▶ [WORK ORDER]: Copy each line from the listing below where the word "neutral" shows up.

RECORDED INFORMATION START

Relaxed structures: Hf2PtNiGe2

One point defect at a time was put into Hf2PtNiGe2: Pt-on-Hf antisite; Ni vacancy; Ni-on-Pt antisite. The perfect cell has 24 atoms. Its lattice was held, and the atoms relaxed.

A neutral Pt-on-Hf antisite in Hf2PtNiGe2 (P-4m2), 24-atom cell, spin-polarized, relaxed in r2SCAN (VASP):
24
Lattice="0 8.4114 0 -8.4114 0 0 4.2057 4.2057 6.0321" pbc="T T T"
Ni -8.321 4.206 0.027
Ni -4.296 4.206 0.027
Ge -6.309 8.411 1.35
Hf -4.204 2.076 1.416
Hf -0.002 2.076 1.416
Ge -2.103 4.206 1.431
Hf -4.204 6.336 1.416
Hf -0.002 6.336 1.416
Ge -2.103 8.411 1.399
Ge -6.309 4.206 1.477
Pt -2.103 6.326 3.004
Pt 2.103 6.41 3.021
Pt 2.103 10.413 3.021
Pt -2.103 10.497 3.004
Hf -2.103 4.206 4.568
Hf 2.103 4.206 4.576
Ge -4.228 6.32 4.588
Ge 0.022 6.32 4.588
Hf -2.103 8.411 4.607
Ge -4.228 10.503 4.588
Ge 0.022 10.503 4.588
Pt 2.103 8.411 4.881
Ni -4.214 4.206 5.99
Ni 0.009 4.206 5.99

A neutral Pt-on-Hf antisite in Hf2PtNiGe2 (P-4m2), 24-atom cell, spin-polarized, relaxed in PBE (VASP):
24
Lattice="0 8.4777 0 -8.4777 0 0 4.2389 4.2389 6.0787" pbc="T T T"
Ni -8.385 4.239 0.033
Ni -4.332 4.239 0.033
Hf -4.237 2.092 1.432
Hf -0.002 2.092 1.432
Ge -2.119 4.239 1.433
Hf -4.237 6.385 1.432
Hf -0.002 6.385 1.432
Ge -6.358 8.478 1.353
Ge -2.119 8.478 1.405
Ge -6.358 4.239 1.489
Pt -2.119 6.376 3.028
Pt 2.119 6.461 3.039
Pt 2.119 10.494 3.039
Pt -2.119 10.579 3.028
Hf -2.119 4.239 4.596
Hf 2.119 4.239 4.603
Ge -4.264 6.375 4.629
Ge 0.025 6.375 4.629
Hf -2.119 8.478 4.64
Ge -4.264 10.581 4.629
Ge 0.025 10.581 4.629
Pt 2.119 8.478 4.91
Ni -4.248 4.239 6.034
Ni 0.009 4.239 6.034

A neutral Ni vacancy in Hf2PtNiGe2 (P-4m2), 24-atom cell, relaxed in r2SCAN (VASP):
{"group": "I-4m2", "cell": {"a": 8.411, "c": 12.064}, "sites": [["Ge", "8i", 0, 0.2546, 0.878], ["Ge", "8i", 0, 0.255, 0.3801], ["Hf", "8i", 0, 0.2333, 0.1096], ["Hf", "8i", 0, 0.2475, 0.6175], ["Ni", "2b", 0, 0, 0.5], ["Ni", "4f", 0, 0.5, 0.0011], ["Pt", "8h", 0.2469, 0.2531, 0.25]]}

A neutral Ni vacancy in Hf2PtNiGe2 (P-4m2), 24-atom cell, relaxed in PBE (VASP):
{"group": "I-4m2", "cell": {"a": 8.478, "c": 12.157}, "sites": [["Ge", "8i", 0, 0.2543, 0.3782], ["Ge", "8i", 0, 0.2548, 0.8806], ["Hf", "8i", 0, 0.2327, 0.6096], ["Hf", "8i", 0, 0.2476, 0.1179], ["Ni", "2a", 0, 0, 0], ["Ni", "4f", 0, 0.5, 0.5011], ["Pt", "8h", 0.2469, 0.2531, 0.75]]}

A neutral Ni-on-Pt antisite in Hf2PtNiGe2 (P-4m2), 24-atom cell, relaxed in r2SCAN (VASP):
{"group": "I-4m2", "cell": {"a": 8.411, "c": 12.064}, "sites": [["Ge", "8i", 0, 0.2488, 0.6187], ["Ge", "8i", 0, 0.2557, 0.1239], ["Hf", "8i", 0, 0.2505, 0.8831], ["Hf", "8i", 0, 0.2568, 0.3787], ["Ni", "2c", 0, 0.5, 0.25], ["Ni", "8g", 0.2493, 0.2493, 0.5], ["Pt", "2d", 0, 0.5, 0.75], ["Pt", "4e", 0, 0, 0.2499]]}

A neutral Ni-on-Pt antisite in Hf2PtNiGe2 (P-4m2), 24-atom cell, relaxed in PBE (VASP):
{"group": "I-4m2", "cell": {"a": 8.478, "c": 12.157}, "sites": [["Ge", "8i", 0, 0.2488, 0.6186], ["Ge", "8i", 0, 0.2558, 0.1237], ["Hf", "8i", 0, 0.2504, 0.8827], ["Hf", "8i", 0, 0.2565, 0.3784], ["Ni", "2c", 0, 0.5, 0.25], ["Ni", "8g", 0.2493, 0.2493, 0.5], ["Pt", "2d", 0, 0.5, 0.75], ["Pt", "4e", 0, 0, 0.2499]]}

RECORDED INFORMATION END

▶ [FINAL ANSWER]:
A neutral Pt-on-Hf antisite in Hf2PtNiGe2 (P-4m2), 24-atom cell, spin-polarized, relaxed in r2SCAN (VASP):
A neutral Pt-on-Hf antisite in Hf2PtNiGe2 (P-4m2), 24-atom cell, spin-polarized, relaxed in PBE (VASP):
A neutral Ni vacancy in Hf2PtNiGe2 (P-4m2), 24-atom cell, relaxed in r2SCAN (VASP):
A neutral Ni vacancy in Hf2PtNiGe2 (P-4m2), 24-atom cell, relaxed in PBE (VASP):
A neutral Ni-on-Pt antisite in Hf2PtNiGe2 (P-4m2), 24-atom cell, relaxed in r2SCAN (VASP):
A neutral Ni-on-Pt antisite in Hf2PtNiGe2 (P-4m2), 24-atom cell, relaxed in PBE (VASP):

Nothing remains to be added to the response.